Respondent fined $20,000 and banned for one year by the MFDA for currency trades

Advisor bought USD at below-market rates from elderly client

An advisor has been fined $20,000 and handed a one-year ban by the MFDA for buying foreign currency from a client at a favourable rate to himself and failing to disclose that conflict of interest to the client.

Winston Castle was working as an advisor with Keybase Financial Group in Virgil, Ontario from October 2014 to October 2015 when he started purchasing US dollars from an 83-year-old client. Over two separate exchanges Castle made a profit of roughly $1,286 according to the MFDA settlement agreement.

In October of 2014, after the client told Castle she could no longer travel to the US for health reasons, she gave Castle a cheque for $10,000 USD. In exchange, Castle paid her $10,800 CAD. At the October 31st 2014 exchange rate, that $10,000 USD should have been worth roughly $11,275.70.

In October of 2015 Castle did another exchange with his client, this time trading $8,500 USD for $10,370 CAD. The rough value of that $8,500 USD, based on October 31st 2015 exchange rates, was $11,123 CAD. He didn’t inform his client about the favourable rates he was receiving in either of these trades. He didn’t tell Keybase that he was undertaking these trades at all.

When that client’s son was granted power of attorney over his mother’s account in June of 2016, Castle also failed to submit a new Know Your Client (KYC) form or a notarized copy of the power of attorney to Keybase.

Castle also altered 95 different account forms in respect to 18 clients from September 2013 to October 2017 without a signature. Three of those instances occurred in a period after 2016 when Castle was audited and provided an undertaking not to alter client account forms without obtaining a client’s signature.

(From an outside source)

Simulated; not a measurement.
{"material": "amorphous Ge₃₇Sb₂₉Se₂₆S₈", "family": "selector and phase-change alloys", "design": {"base": "Ge", "second": "S", "second_percent": 8, "third": "Sb", "third_percent": 29, "fourth": "Se", "fourth_percent": 26}, "nominal_atomic_percent": {"Ge": 37.0, "S": 8.0, "Sb": 29.0, "Se": 26.0}, "method": "One cell of this glass, which learned potentials quenched from the melt and DFT then relaxed. One cell's values scatter about the glass's. The melts were cooled under a load, which was chosen to bring six trial glasses near their measured densities. So fast a quench leaves more disorder than a real glass has, and the composition may really crystallise or unmix. VASP then calculated the cells in r²SCAN+rVV10 at one k-point, without spin. A cell counts as relaxed if no force is over 0.15 eV/Å. A learned potential proposes how the ions follow a strain or a field, and directions in which it slides are pinned. That can leave one cell's modulus a fifth too high. The moduli are Voigt's averages, an upper bound. Neighbours are counted within 0.4 Å of the sum of their covalent radii but not across four-membered rings, and their means are over the atoms. The mean bond length averages each kind of bond's median. The formation energy is from the elements' crystals and molecules, whose runs had their own cutoff and k-meshes, with no correction. The electrons' responses are plain r²SCAN's. The spectrum is of independent electrons on a finer mesh, with the empty bands raised by HSE06's shift. Tauc's line is fitted where α is 100,000 to 400,000 per cm. The index is at 1550 nm, from that spectrum alone. The index leaves out the defects' absorption, below the Tauc gap or under 0.25 eV in r²SCAN. A nearly gapless cell's index can be a fifth from the others'.", "check_against_measurements": {"summary": "Against measurements on chalcogenide films and glasses, this method's mean error, and its root-mean-square error in a change, were: density 3% low and 4% (32 cases, and 1 with no value); Young's modulus 14% low and 20% (32 cases); index 7% high and 11% (18 cases); dielectric constant κ 4% high and 24% (8 cases, and 2 with no value); Tauc gap 22% low and 29% (27 cases). Over amorphous materials of all sorts, they were 1% high and 2% for 50 bond lengths, and 1% high and 13% for 53 coordination numbers. Between like materials the Tauc gap did no better than predicting no change. There were too few cases to judge dielectric constant κ. No formation energy or thermal conductivity was compared.", "properties": {"density": {"bar": "met", "least_change_taken_as_resolved": "10%"}, "Young's modulus": {"bar": "missed, with an error in a change of 20%, against a bar of 13% and 44% for predicting no change", "least_change_taken_as_resolved": "22%"}, "refractive index": {"bar": "missed, with an error in a change of 11%, against a bar of 3.5% and 22% for predicting no change", "least_change_taken_as_resolved": "13%"}, "mean bond length": {"bar": "missed, with an error in a change of 2.7% among films, against a bar of 2% and 22% for predicting no change", "least_change_taken_as_resolved": "4%"}, "mean coordination number": {"bar": "missed, with an error in a change of 13% (15% among films), against a bar of 10% and 69% for predicting no change", "least_change_taken_as_resolved": "17%"}}, "failed": {"Tauc gap, between like materials": "an error in a change of 29%, against a bar of 9% and 24% for predicting no change"}}, "atoms_in_the_cell": {"Ge": 36, "S": 8, "Sb": 28, "Se": 25}, "density_g_per_cm3": 5.165, "youngs_modulus_gpa": 31.897, "mean_coordination": 3.113, "mean_bond_length_angstrom": 2.582, "formation_energy_ev_per_atom": -0.033, "refractive_index": 4.116, "tauc_gap_ev": 0.484, "bulk_modulus_gpa": 22.241, "shear_modulus_gpa": 12.648, "hse06_gap_between_levels_at_gamma_ev": 0.716, "failures": ["It gave no response to a field. Its Born charges missed their sum rule by over 0.1 e an atom, as a stalled run's can, and it is left out."], "structure_from_the_learned_potential": {"cubic_cell_side_angstrom": 13.796, "positions_angstrom": {"Ge": [[9.375, 1.991, 4.44], [13.11, 13.461, 0.038], [1.888, 7.133, 7.695], [0.647, 2.93, 0.307], [11.917, 7.693, 11.801], [4.469, 2.561, 5.667], [10.315, 5.874, 8.718], [8.06, 6.147, 9.798], [8.19, 7.032, 5.208], [11.43, 0.931, 1.396], [9.974, 13.475, 9.332], [6.845, 7.576, 3.181], [4.791, 0.331, 4.683], [12.97, 0.442, 8.674], [5.562, 9.41, 10.437], [5.549, 12.224, 11.686], [1.829, 2.395, 7.556], [6.864, 9.997, 0.514], [3.561, 8.878, 13.533], [4.101, 6.253, 6.605], [13.371, 9.017, 10.372], [9.497, 2.87, 10.924], [2.783, 0.123, 7.973], [11.866, 7.303, 7.319], [7.377, 8.576, 7.05], [8.391, 7.245, 11.981], [5.902, 4.023, 4.344], [6.278, 12.711, 8.277], [1.221, 5.804, 11.85], [11.619, 7.465, 4.825], [6.577, 4.545, 0.871], [8.527, 5.948, 0.252], [6.782, 13.456, 5.992], [1.257, 0.94, 3.22], [1.53, 7.548, 10.103], [8.293, 11.637, 9.332]], "S": [[4.894, 10.956, 7.956], [8.391, 1.182, 9.74], [4.272, 8.097, 5.319], [7.545, 4.163, 10.762], [7.814, 11.236, 11.554], [13.472, 2.55, 8.156], [8.542, 7.74, 1.656], [10.663, 9.448, 4.497]], "Sb": [[0.48, 10.912, 12.071], [5.816, 7.219, 8.749], [13.544, 6.952, 0.027], [1.96, 4.814, 1.651], [5.78, 10.236, 5.662], [2.139, 0.694, 13.58], [12.461, 9.824, 7.975], [12.726, 11.266, 3.782], [7.481, 2.692, 2.64], [3.442, 5.75, 13.229], [1.202, 9.391, 4.285], [10.89, 4.792, 0.413], [4.78, 0.638, 9.656], [5.303, 3.135, 8.187], [8.785, 11.912, 1.82], [5.068, 3.34, 12.819], [4.993, 5.812, 2.627], [11.116, 9.969, 1.819], [10.466, 13.543, 3.568], [2.813, 12.561, 5.681], [5.927, 0.271, 2.167], [11.334, 5.214, 11.155], [11.283, 3.648, 5.403], [3.887, 2.317, 1.437], [0.024, 3.437, 11.46], [10.085, 5.652, 3.709], [9.514, 2.314, 0.039], [9.042, 13.131, 12.925]], "Se": [[11.811, 0.317, 10.758], [13.045, 2.49, 2.343], [5.611, 9.516, 2.566], [7.993, 1.66, 6.357], [10.119, 3.726, 7.749], [1.029, 9.302, 0.32], [3.085, 9.267, 11.024], [9.083, 9.515, 8.521], [0.981, 12.752, 9.033], [13.674, 5.796, 7.72], [4.67, 11.313, 0.028], [6.648, 0.418, 12.944], [0.597, 12.568, 2.017], [8.18, 11.744, 5.268], [2.96, 4.011, 8.939], [11.197, 13.523, 7.26], [7.062, 5.131, 6.106], [9.986, 8.997, 12.266], [2.212, 3.337, 5.39], [1.168, 9.426, 6.988], [2.408, 2.019, 11.391], [0.0, 7.193, 3.863], [0.511, 0.029, 5.358], [11.911, 11.407, 13.228], [6.194, 8.069, 12.585]]}}, "structure_relaxed_by_dft": {"cubic_cell_side_angstrom": 13.845, "positions_angstrom": {"Ge": [[9.322, 1.783, 4.472], [13.067, 13.466, 0.194], [1.965, 7.134, 7.574], [0.615, 2.864, 0.053], [12.007, 7.735, 11.848], [4.544, 2.74, 5.795], [10.452, 5.901, 8.82], [8.152, 6.266, 9.831], [8.392, 7.253, 5.443], [11.499, 0.876, 1.658], [9.942, 13.47, 9.353], [6.894, 7.688, 3.403], [4.825, 0.484, 4.834], [12.962, 0.377, 8.644], [5.537, 9.629, 10.407], [5.603, 12.271, 11.786], [1.753, 2.42, 7.522], [6.907, 9.893, 0.592], [3.545, 9.113, 13.47], [4.571, 6.18, 6.671], [13.351, 9.072, 10.28], [9.569, 2.968, 10.267], [2.772, 0.182, 7.978], [11.885, 7.241, 7.277], [7.346, 8.708, 7.204], [8.415, 7.282, 12.076], [6.177, 4.045, 4.449], [6.228, 12.796, 8.441], [1.348, 5.981, 11.79], [11.635, 7.238, 4.753], [6.54, 4.633, 0.962], [8.505, 6.032, 0.354], [6.794, 13.493, 6.122], [1.363, 0.953, 3.185], [1.588, 7.723, 10.008], [8.277, 11.64, 9.463]], "S": [[4.666, 11.104, 8.21], [8.323, 1.136, 9.668], [4.478, 8.12, 5.406], [7.637, 4.219, 10.625], [7.913, 11.241, 11.74], [13.408, 2.467, 8.01], [8.5, 7.873, 1.721], [10.789, 9.313, 4.445]], "Sb": [[0.287, 11.079, 11.928], [5.829, 7.306, 8.927], [13.759, 7.128, 13.774], [2.194, 4.45, 1.562], [5.616, 10.3, 5.978], [1.845, 0.444, 13.272], [12.387, 9.827, 7.848], [12.92, 11.192, 3.788], [7.697, 2.671, 2.497], [3.53, 5.804, 13.273], [1.168, 9.17, 4.163], [10.908, 4.949, 0.845], [4.635, 0.647, 9.855], [5.155, 3.23, 8.439], [8.894, 11.799, 1.853], [5.222, 3.491, 12.754], [5.075, 5.84, 2.833], [11.233, 9.844, 1.867], [10.448, 13.35, 3.761], [2.864, 12.662, 5.684], [5.886, 0.402, 2.331], [11.227, 5.267, 11.452], [11.344, 3.4, 5.204], [3.839, 2.065, 1.025], [13.786, 3.75, 11.276], [9.98, 5.423, 3.715], [9.769, 2.376, 0.267], [9.051, 13.139, 13.013]], "Se": [[11.796, 0.276, 10.748], [13.207, 2.489, 2.384], [5.598, 9.567, 2.619], [7.977, 1.728, 6.428], [10.275, 3.771, 7.777], [1.007, 9.571, 0.154], [3.083, 9.538, 10.971], [9.141, 9.567, 8.646], [0.943, 12.745, 8.912], [13.73, 5.836, 7.863], [4.622, 11.396, 0.076], [6.713, 0.41, 12.945], [0.7, 12.553, 2.002], [8.31, 11.882, 5.349], [2.778, 4.117, 8.948], [11.15, 13.468, 7.271], [7.102, 5.327, 6.283], [10.072, 9.02, 12.387], [2.236, 3.405, 5.389], [1.061, 9.413, 6.823], [2.232, 1.954, 11.233], [0.007, 6.896, 3.877], [0.562, 0.061, 5.32], [11.881, 11.48, 13.269], [6.181, 8.083, 12.627]]}}, "run_times": ["melt and quench on a learned NEP in LAMMPS, and an anneal on PET-MAD-S 1.6, 6 runs (97 to 103 atoms): 1,016 to 1,079 s each on 4 vCPUs (AMD EPYC).", "r²SCAN+rVV10 relaxation in VASP, 6 runs (97 to 103 atoms): 650 to 1,822 s each on 16 vCPUs (AMD EPYC, Intel Xeon).", "r²SCAN response to a field in VASP, 3 runs (97 to 103 atoms): 3,377 to 5,743 s each on 16 vCPUs (AMD EPYC).", "r²SCAN+rVV10 elastic constants in VASP, 6 runs (97 to 103 atoms): 828 to 1,555 s each on 16 vCPUs (AMD EPYC).", "HSE06 levels in VASP, 4 runs (97 to 103 atoms): 156 to 275 s each on 16 vCPUs (AMD EPYC).", "r²SCAN optical spectrum in VASP, 4 runs (97 to 103 atoms): 533 to 804 s each on 16 vCPUs (AMD EPYC).", "r²SCAN response to a field in VASP, with no result: 9,565 s on 16 vCPUs (AMD EPYC).", "r²SCAN+rVV10 force constants in VASP (97 atoms): 721 s on 16 vCPUs (AMD EPYC)."]}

The MFDA settlement agreement says no evidence was found that Castle materially benefitted from altering the forms.

Castle’s client passed away in July 2017. In August 2017 her son alerted Keybase to Castle’s conduct. Castle since offered compensation to his client’s son for her loss on the USD trades.

In addition to the $20,000 fine and year-long ban, Castle was also handed $2,500 in costs.